__What to work on__:
From the post about avoiding public bathrooms, list every length of time stated with a number, whether in digits or words, and say what each one refers to. Keep them in the order in which they appear.

__Passage shown__:
Another TMI Confession

Well friends, brace yourself for another TMI confession: I don’t like to go to the bathroom in public establishments, to the point of stupidity. And even though I have had more than one experience that should have taught me a lesson, I continue to “hold it” with the understanding that I will be home soon, and all will be well.

Allow me to paint you a picture:

If bathroom signs were truly accurate...
Pretty much.

Over two weeks ago it was Mom’s Night Out(MNO) for our homeschool co-op. Our co-op has members from all over DFW. I was talking with one of the moms yesterday and she drives 50 minutes to get to our co-op. Granted, she probably is the furthest away, but my point is that we are a spread out group. For this month’s MNO I was lucky, because the restaurant we were meeting at was less than 15 minutes from my house. Yay! Perfect excuse to go for the first time.

I had a fabulous time with the other moms, and I refilled my drink at least twice. The group was winding down (and my bladder was filling up) when I got a text from Adam asking where to buy a Pillow Pet. Uh oh. It was past bedtime and he was asking about Pillow Pets. I smelled a semi-emergency. I shared his message with the ladies, then excused myself to go hunt down a Pillow Pet. I thought it would be kind of weird to say, “I have to leave because there is something up, but first I’m going to go use the restroom.” Nah. Besides, my home and my toilet were only 15 minutes away.

__Provided information__:
Relaxed point defects in Pt2Zn3MgO8 (Cmm2)

Each is one defect in a periodic cell, named by the atoms that it adds and removes. Nearby atoms may have rearranged, and its site needn't be the most stable one. Unless it was free, the lattice is the bulk crystal's, which may come from another functional.

O in place of one Pt atom (Mg8O65Pt15Zn24, charge -3, atomic moments summing to 0.9 μB), loosely relaxed in r2SCAN:
112
Lattice="-11.9602 0 0 -5.9801 -6.1033 8.5221 -5.9801 6.1033 8.5221" pbc="T T T"
O -7.4 -0.356 1.967
O -10.369 -0.159 1.953
O -4.333 0.023 2.047
O -1.65 0.01 2.005
Zn -11.788 -0.026 3.302
Zn -6.439 0.079 3.528
O -8.663 0.785 3.866
O -8.946 -1.79 4.101
O -3.038 -1.598 4.096
O -3.021 1.649 4.103
Zn -10.532 -3.054 4.276
Zn -13.463 -2.972 4.338
Zn -4.518 -3.045 4.317
O -11.966 -1.632 4.303
O -11.964 1.586 4.275
Zn -13.422 2.989 4.301
O -6.017 -1.601 4.439
O -5.969 1.703 4.428
O -8.849 1.926 4.609
Zn -15.004 0.023 5.213
Zn -8.978 -0.382 5.422
Mg -11.998 -1.522 6.287
Mg -11.956 1.52 6.261
Pt -11.963 -4.556 6.422
O -13.326 -3.069 6.404
O -10.6 -3.058 6.391
O -7.343 -3.024 6.409
O -4.623 -2.999 6.387
Pt -5.989 -1.532 6.445
O -13.405 0.011 6.436
Pt -5.992 1.574 6.439
O -4.611 3.031 6.414
O -13.316 3.073 6.385
O -10.617 3.071 6.364
O -7.272 3.115 6.45
Pt -11.955 4.566 6.398
O -10.564 -0.028 6.468
O -7.352 0.001 6.501
O -4.635 0.014 6.466
Zn -8.967 3.059 7.341
Zn -8.976 -3.063 7.438
Zn -14.936 3.066 7.444
Zn -14.973 -3.145 7.493
O -5.968 -4.732 8.416
O -11.965 -1.342 8.38
Pt -13.481 0.002 8.437
O -11.965 1.367 8.383
O -11.942 4.697 8.406
O -6 4.755 8.411
Mg -10.522 -6.096 8.515
O -14.941 -4.763 8.472
O -11.925 -4.658 8.453
O -5.998 -1.405 8.478
Mg -16.504 -0.014 8.524
Pt -10.46 0.009 8.455
Mg -7.424 0.013 8.54
O -5.986 1.422 8.473
Mg -13.436 -6.025 8.582
O -8.967 -4.705 8.576
O -14.948 -1.392 8.573
O -8.982 -1.374 8.582
O -14.964 1.378 8.57
O -8.981 1.398 8.574
O -14.947 4.712 8.582
O -8.962 4.727 8.565
Zn -17.848 -3.041 9.507
Zn -12.067 -3.048 9.495
Zn -17.957 3.082 9.456
Zn -11.996 3.108 9.461
O -13.581 0.021 10.516
O -10.323 0.021 10.533
Pt -8.99 -4.564 10.623
O -10.297 -3.029 10.628
O -7.637 -3.03 10.637
Pt -14.978 -1.545 10.626
Pt -8.95 -1.509 10.638
O -16.374 0.004 10.579
O -7.609 0.025 10.607
Pt -14.998 1.508 10.62
Pt -8.958 1.548 10.63
O -16.35 3.009 10.635
O -13.599 2.974 10.624
O -10.314 3.066 10.629
O -7.644 3.064 10.646
Pt -14.931 4.533 10.617
Pt -8.997 4.601 10.616
O -16.358 -2.95 10.692
O -13.521 -2.893 10.705
Zn -17.91 -0.01 11.905
Zn -11.993 0.031 11.878
O -14.956 -1.599 12.625
O -8.92 -1.595 12.636
O -14.996 1.577 12.619
O -8.953 1.661 12.626
Zn -16.513 -3.127 12.654
Zn -13.34 -2.874 12.713
O -11.945 1.654 12.818
Zn -13.429 2.958 12.82
Zn -10.446 -2.977 12.856
O -17.957 -1.644 12.902
O -11.877 -1.564 12.853
O -17.978 1.626 12.92
Zn -20.91 0.048 13.78
Zn -14.957 -0.013 13.762
Mg -11.911 -1.468 14.844
Mg -11.927 1.53 14.825
O -19.282 0.005 14.975
O -16.574 0.005 14.97
O -13.37 0.03 14.974
O -10.519 0.041 14.962
Pt -22.382 0.014 16.992
Pt -13.47 0.015 16.97

Mg in place of one O atom (Mg9O63Pt16Zn24, charge +2), loosely relaxed in r2SCAN:
112
Lattice="-11.9602 0 0 -5.9801 -6.1033 8.5221 -5.9801 6.1033 8.5221" pbc="T T T"
Pt -8.931 -1.406 2.019
O -7.516 0 1.992
O -4.391 -0.001 2.023
O -1.708 -0.002 1.98
Pt -8.932 1.406 2.018
Zn -5.938 0 3.4
Mg -10.628 -0.001 3.828
Zn -13.181 0.003 3.958
O -2.92 -1.525 4.084
O -9.073 -1.435 4.057
O -9.071 1.438 4.057
O -2.91 1.512 4.083
Zn -13.416 -3.021 4.302
Zn -10.451 -3.007 4.296
O -11.924 -1.456 4.271
O -11.92 1.458 4.271
Zn -13.415 3.018 4.302
Zn -10.449 3.008 4.296
O -5.974 -1.625 4.434
O -5.972 1.625 4.434
Zn -15.161 -0.005 5.386
Zn -8.721 0.002 5.425
Mg -11.936 -1.529 6.321
Mg -11.934 1.529 6.321
Pt -11.927 -4.554 6.376
O -13.286 -3.057 6.356
O -10.581 -3.051 6.354
O -7.328 -3.024 6.379
O -4.602 -3.03 6.382
O -13.398 0 6.435
O -10.49 0 6.435
O -7.327 3.024 6.379
O -4.602 3.029 6.382
O -13.285 3.057 6.356
O -10.579 3.051 6.353
Pt -11.927 4.553 6.376
Pt -5.963 -1.558 6.472
Pt -5.963 1.557 6.472
O -7.27 0 6.589
O -4.647 -0.001 6.576
Zn -14.919 -3.031 7.393
Zn -8.961 -3.044 7.414
Zn -14.919 3.029 7.392
Zn -8.96 3.043 7.415
O -5.926 -4.767 8.415
O -11.914 -4.671 8.412
O -11.959 -1.354 8.398
O -11.959 1.352 8.397
O -11.915 4.671 8.412
O -5.927 4.766 8.415
O -14.864 -4.732 8.525
O -8.955 -4.72 8.548
O -5.97 -1.435 8.505
Pt -13.477 -0.001 8.454
Pt -10.438 0 8.455
O -5.969 1.435 8.505
O -14.865 4.731 8.526
O -8.954 4.72 8.548
O -14.944 -1.39 8.583
O -8.967 -1.382 8.591
Mg -16.499 0 8.59
Mg -7.402 0 8.599
O -14.944 1.388 8.583
O -8.966 1.38 8.59
Zn -11.969 3.05 9.449
Zn -17.924 -3.088 9.476
Zn -11.969 -3.051 9.45
Zn -17.925 3.088 9.476
O -13.641 0 10.535
O -10.301 -0.002 10.534
Pt -9.02 -4.575 10.584
O -16.263 -3.138 10.628
O -7.644 -3.083 10.646
O -10.318 -3.041 10.649
Pt -14.977 -1.562 10.631
Pt -8.948 -1.539 10.64
O -16.304 0.001 10.627
O -7.604 -0.002 10.64
Pt -8.948 1.536 10.64
Pt -14.977 1.564 10.63
O -10.319 3.037 10.649
O -16.264 3.139 10.627
O -7.644 3.08 10.645
Pt -9.022 4.571 10.583
O -13.624 -3.06 10.659
O -13.624 3.06 10.658
Zn -17.923 -0.001 11.927
Zn -11.974 0.001 11.915
O -14.958 -1.66 12.63
O -8.94 -1.654 12.638
O -8.941 1.648 12.638
O -14.96 1.663 12.629
Zn -13.421 -3.007 12.824
Zn -10.486 -2.989 12.837
O -11.955 -1.635 12.808
O -11.955 1.636 12.807
Zn -13.422 3.008 12.824
Zn -10.485 2.99 12.837
O -17.914 -1.678 12.874
O -17.916 1.676 12.874
Zn -20.907 -0.002 13.741
Zn -14.926 0.002 13.73
Mg -11.945 -1.514 14.814
Mg -11.944 1.514 14.813
O -19.259 -0.001 14.912
O -16.558 0 14.922
O -13.353 0.001 14.967
O -10.526 -0.001 14.984
Pt -22.307 0 16.993
Mg -19.304 0 16.952
Mg -16.466 0 16.972
Pt -13.438 0 16.957

Mg in place of one O atom (Mg9O63Pt16Zn24, charge +1, atomic moments summing to 1 μB), loosely relaxed in r2SCAN:
112
Lattice="-11.9602 0 0 -5.9801 -6.1033 8.5221 -5.9801 6.1033 8.5221" pbc="T T T"
Pt -8.987 -1.433 2.034
O -7.559 0 2.011
O -4.396 -0.001 2.029
O -1.708 -0.002 1.984
Pt -8.987 1.433 2.033
Zn -6.013 0 3.368
Mg -10.624 0 3.753
Zn -13.179 0.003 3.964
O -9.088 -1.456 4.076
O -2.916 -1.526 4.085
O -9.086 1.457 4.075
O -2.909 1.517 4.085
Zn -13.411 -3.022 4.304
Zn -10.443 -3.022 4.297
O -11.924 -1.456 4.262
O -11.92 1.459 4.263
Zn -13.409 3.021 4.304
Zn -10.442 3.022 4.297
O -5.964 -1.62 4.427
O -5.962 1.62 4.426
Zn -15.168 -0.004 5.381
Zn -8.737 0.001 5.403
Mg -11.929 -1.528 6.309
Mg -11.928 1.528 6.31
Pt -11.936 -4.555 6.39
O -13.289 -3.054 6.36
O -10.583 -3.058 6.356
O -7.328 -3.024 6.36
O -4.6 -3.025 6.383
O -13.4 0 6.419
O -10.491 0 6.436
O -7.328 3.024 6.36
O -4.6 3.024 6.383
O -13.289 3.054 6.361
O -10.582 3.058 6.356
Pt -11.935 4.555 6.39
Pt -5.966 -1.558 6.462
Pt -5.966 1.557 6.461
O -7.279 0 6.573
O -4.65 -0.001 6.574
Zn -14.922 -3.042 7.411
Zn -8.954 -3.045 7.404
Zn -14.921 3.041 7.411
Zn -8.953 3.043 7.404
O -5.944 -4.76 8.414
O -11.923 -4.668 8.423
O -11.944 -1.349 8.376
Pt -13.464 -0.001 8.443
Pt -10.429 -0.001 8.448
O -11.943 1.348 8.375
O -11.923 4.668 8.423
O -5.944 4.759 8.415
O -14.892 -4.723 8.538
O -5.973 -1.434 8.494
O -5.972 1.434 8.494
O -14.893 4.722 8.539
O -8.963 -4.717 8.551
O -14.937 -1.384 8.58
O -8.958 -1.386 8.588
Mg -16.498 0 8.591
Mg -7.4 0 8.588
O -14.937 1.382 8.58
O -8.957 1.384 8.587
O -8.962 4.716 8.551
Zn -17.917 -3.082 9.478
Zn -11.982 -3.038 9.462
Zn -11.983 3.037 9.462
Zn -17.917 3.082 9.478
O -13.611 0 10.523
O -10.292 -0.002 10.53
Pt -9.022 -4.578 10.588
O -16.276 -3.083 10.639
O -7.642 -3.084 10.646
O -10.307 -3.036 10.649
Pt -14.956 -1.547 10.63
Pt -8.939 -1.535 10.638
O -16.327 0 10.619
O -7.592 -0.001 10.633
Pt -14.957 1.547 10.63
Pt -8.94 1.533 10.638
O -10.308 3.033 10.648
O -16.276 3.083 10.638
O -7.642 3.081 10.646
Pt -9.023 4.574 10.587
O -13.535 -2.954 10.675
O -13.535 2.953 10.674
Zn -17.906 0 11.92
Zn -11.968 0 11.909
O -14.949 -1.646 12.631
O -8.93 -1.648 12.638
O -14.95 1.647 12.631
O -8.932 1.645 12.638
Zn -13.399 -3.006 12.782
Zn -10.482 -2.986 12.838
O -11.932 -1.622 12.826
O -11.932 1.622 12.826
Zn -13.399 3.005 12.782
Zn -10.481 2.986 12.837
O -17.917 -1.67 12.886
O -17.919 1.67 12.886
Zn -14.929 0.001 13.736
Zn -20.916 -0.001 13.756
Mg -11.943 -1.513 14.818
Mg -11.943 1.513 14.818
O -19.268 0 14.94
O -16.564 0 14.935
O -13.359 0.001 14.973
O -10.532 -0.002 14.98
Pt -22.323 0 17.002
Mg -19.329 -0.001 17
Mg -16.479 -0.001 16.984
Pt -13.447 0 16.959

Mg in place of one Pt atom (Mg9O64Pt15Zn24, charge -2), loosely relaxed in r2SCAN:
112
Lattice="-11.9602 0 0 -5.9801 -6.1033 8.5221 -5.9801 6.1033 8.5221" pbc="T T T"
Mg -4.538 0.003 0.006
Mg -7.435 0.038 0.053
O -10.325 -0.023 2.02
O -1.664 -0.003 2.028
Pt -8.938 -1.502 2.138
O -7.552 -0.04 2.089
O -4.36 -0.002 2.09
Mg -8.927 1.537 2.187
Zn -11.864 -0.019 3.349
Zn -6.078 -0.025 3.394
O -8.931 -1.622 4.139
O -3.026 -1.626 4.119
O -3.03 1.629 4.122
O -8.94 1.625 4.181
Zn -7.461 -3.097 4.339
Zn -10.48 -2.986 4.335
O -11.969 -1.637 4.31
O -11.995 1.599 4.301
Zn -10.46 2.93 4.276
Zn -13.431 2.99 4.333
Zn -7.481 3.034 4.274
Zn -4.506 3.098 4.338
Zn -4.496 -3.108 4.351
Zn -13.444 -2.997 4.351
O -5.966 -1.652 4.43
O -5.952 1.611 4.424
Zn -14.975 0.001 5.243
Zn -8.946 0.049 5.236
Mg -11.967 -1.512 6.3
Mg -11.957 1.509 6.288
Pt -11.957 -4.561 6.442
O -13.316 -3.07 6.425
O -10.604 -3.066 6.416
O -7.329 -3.038 6.424
O -4.615 -3.035 6.422
Pt -5.974 -1.545 6.447
Pt -5.974 1.538 6.441
O -7.314 3.038 6.422
O -4.617 3.03 6.421
O -13.314 3.07 6.422
O -10.614 3.065 6.409
Pt -11.957 4.56 6.437
O -13.394 0.004 6.468
O -10.542 -0.008 6.477
O -7.332 -0.006 6.484
O -4.613 -0.006 6.484
Zn -8.969 -3.05 7.437
Zn -8.966 3.045 7.397
Zn -14.95 -3.132 7.497
Zn -14.948 3.071 7.451
O -5.98 -4.741 8.421
O -11.963 -1.346 8.399
O -11.966 1.359 8.407
O -5.986 4.748 8.409
O -11.935 -4.67 8.478
O -5.992 -1.41 8.481
Mg -16.499 -0.007 8.542
Pt -13.485 -0.003 8.466
Pt -10.455 0.002 8.466
Mg -7.425 0.003 8.532
O -5.981 1.419 8.485
O -11.959 4.696 8.471
O -14.949 -4.732 8.617
O -8.969 -4.72 8.594
O -14.954 -1.385 8.589
O -8.977 -1.379 8.6
O -14.957 1.386 8.6
O -8.974 1.384 8.599
O -14.949 4.727 8.608
O -8.968 4.72 8.589
Zn -17.871 -3.04 9.515
Zn -12.033 -3.03 9.503
Zn -17.926 3.072 9.468
Zn -11.98 3.059 9.47
Pt -9.001 -4.567 10.643
O -7.636 -3.064 10.647
O -13.6 -3.004 10.63
O -10.309 -3.038 10.643
Pt -14.983 -1.554 10.641
Pt -8.943 -1.54 10.65
O -16.342 0.013 10.618
O -13.612 0.01 10.55
O -10.301 0.003 10.565
O -7.599 0.001 10.624
Pt -8.941 1.539 10.648
O -10.312 3.038 10.648
Pt -8.999 4.568 10.64
O -16.323 -3.031 10.675
Pt -14.982 1.537 10.653
O -13.608 3.039 10.656
O -16.299 3.065 10.658
O -7.629 3.063 10.651
Zn -11.993 -0.02 11.941
Zn -17.909 -0.017 11.957
O -14.98 -1.618 12.64
O -8.931 -1.627 12.65
O -8.934 1.626 12.649
O -14.988 1.631 12.651
O -11.966 -1.659 12.833
O -11.961 1.629 12.828
O -17.933 -1.66 12.945
O -17.944 1.634 12.941
Zn -20.911 0 13.789
Zn -14.965 -0.013 13.755
Mg -11.957 -1.515 14.823
Mg -11.945 1.511 14.832
O -19.292 0.002 15.004
O -16.573 -0.002 14.993
O -13.383 0.006 14.989
O -10.529 0.003 14.992
Pt -22.394 0.017 17.014
Pt -13.465 0.002 16.986

Zn in place of one O atom (Mg8O63Pt16Zn25, charge +2), loosely relaxed in r2SCAN:
112
Lattice="-11.9602 0 0 -5.9801 -6.1033 8.5221 -5.9801 6.1033 8.5221" pbc="T T T"
Pt -8.944 -1.435 2.04
O -7.538 -0.014 2.01
O -4.396 -0.01 2.037
O -1.712 -0.007 1.988
Pt -8.94 1.41 2.04
Zn -5.96 -0.016 3.411
Zn -10.665 -0.016 3.533
Zn -13.161 -0.028 3.978
O -14.82 -1.506 4.092
O -8.978 -1.526 4.076
O -8.979 1.505 4.076
O -2.896 1.522 4.093
O -11.854 -1.466 4.248
O -11.867 1.423 4.243
Zn -13.427 -3.053 4.306
Zn -10.444 -3.028 4.306
Zn -13.435 3.031 4.303
Zn -10.445 2.995 4.302
Zn -7.453 3.074 4.303
O -5.948 -1.646 4.43
O -5.956 1.615 4.429
Zn -15.174 0.009 5.388
Zn -8.843 -0.01 5.392
Mg -11.919 -1.532 6.315
Mg -11.922 1.504 6.31
O -13.287 3.032 6.348
Pt -11.939 -4.568 6.384
O -13.286 -3.058 6.352
O -10.588 -3.071 6.362
O -7.345 -3.037 6.385
O -4.616 -3.038 6.389
O -13.403 -0.01 6.419
O -10.589 3.041 6.357
O -7.347 3.016 6.383
O -4.618 3.014 6.391
Pt -11.939 4.539 6.383
Pt -5.986 -1.567 6.464
O -10.515 -0.012 6.482
O -7.317 -0.012 6.545
Pt -5.989 1.543 6.463
O -4.67 -0.01 6.565
Zn -8.971 -3.051 7.428
Zn -14.926 -3.039 7.392
Zn -14.926 3.019 7.39
Zn -8.972 3.032 7.425
O -5.95 -4.774 8.419
O -11.934 -4.688 8.419
O -11.971 -1.364 8.402
Pt -13.487 -0.011 8.445
O -11.971 1.344 8.401
O -11.935 4.659 8.418
O -5.95 4.754 8.416
O -14.894 -4.744 8.54
O -5.997 -1.44 8.497
Pt -10.456 -0.009 8.478
O -5.997 1.42 8.498
O -14.897 4.719 8.54
O -8.974 -4.73 8.561
O -14.959 -1.397 8.573
O -8.986 -1.393 8.608
Mg -16.52 -0.009 8.581
Mg -7.429 -0.01 8.576
O -14.958 1.376 8.573
O -8.984 1.373 8.607
O -8.975 4.707 8.56
Zn -11.97 -3.063 9.447
Zn -17.938 -3.09 9.474
Zn -11.97 3.038 9.454
Zn -17.936 3.072 9.472
O -13.65 -0.012 10.521
Pt -9.028 -4.582 10.597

__Written solution__:
- Over two weeks: how long ago the Mom's Night Out for the homeschool co-op was
- 50 minutes: the drive one of the moms makes to get to the co-op
- Less than 15 minutes: how far the restaurant was from the writer's house
- Only 15 minutes: how far away the writer's home and toilet were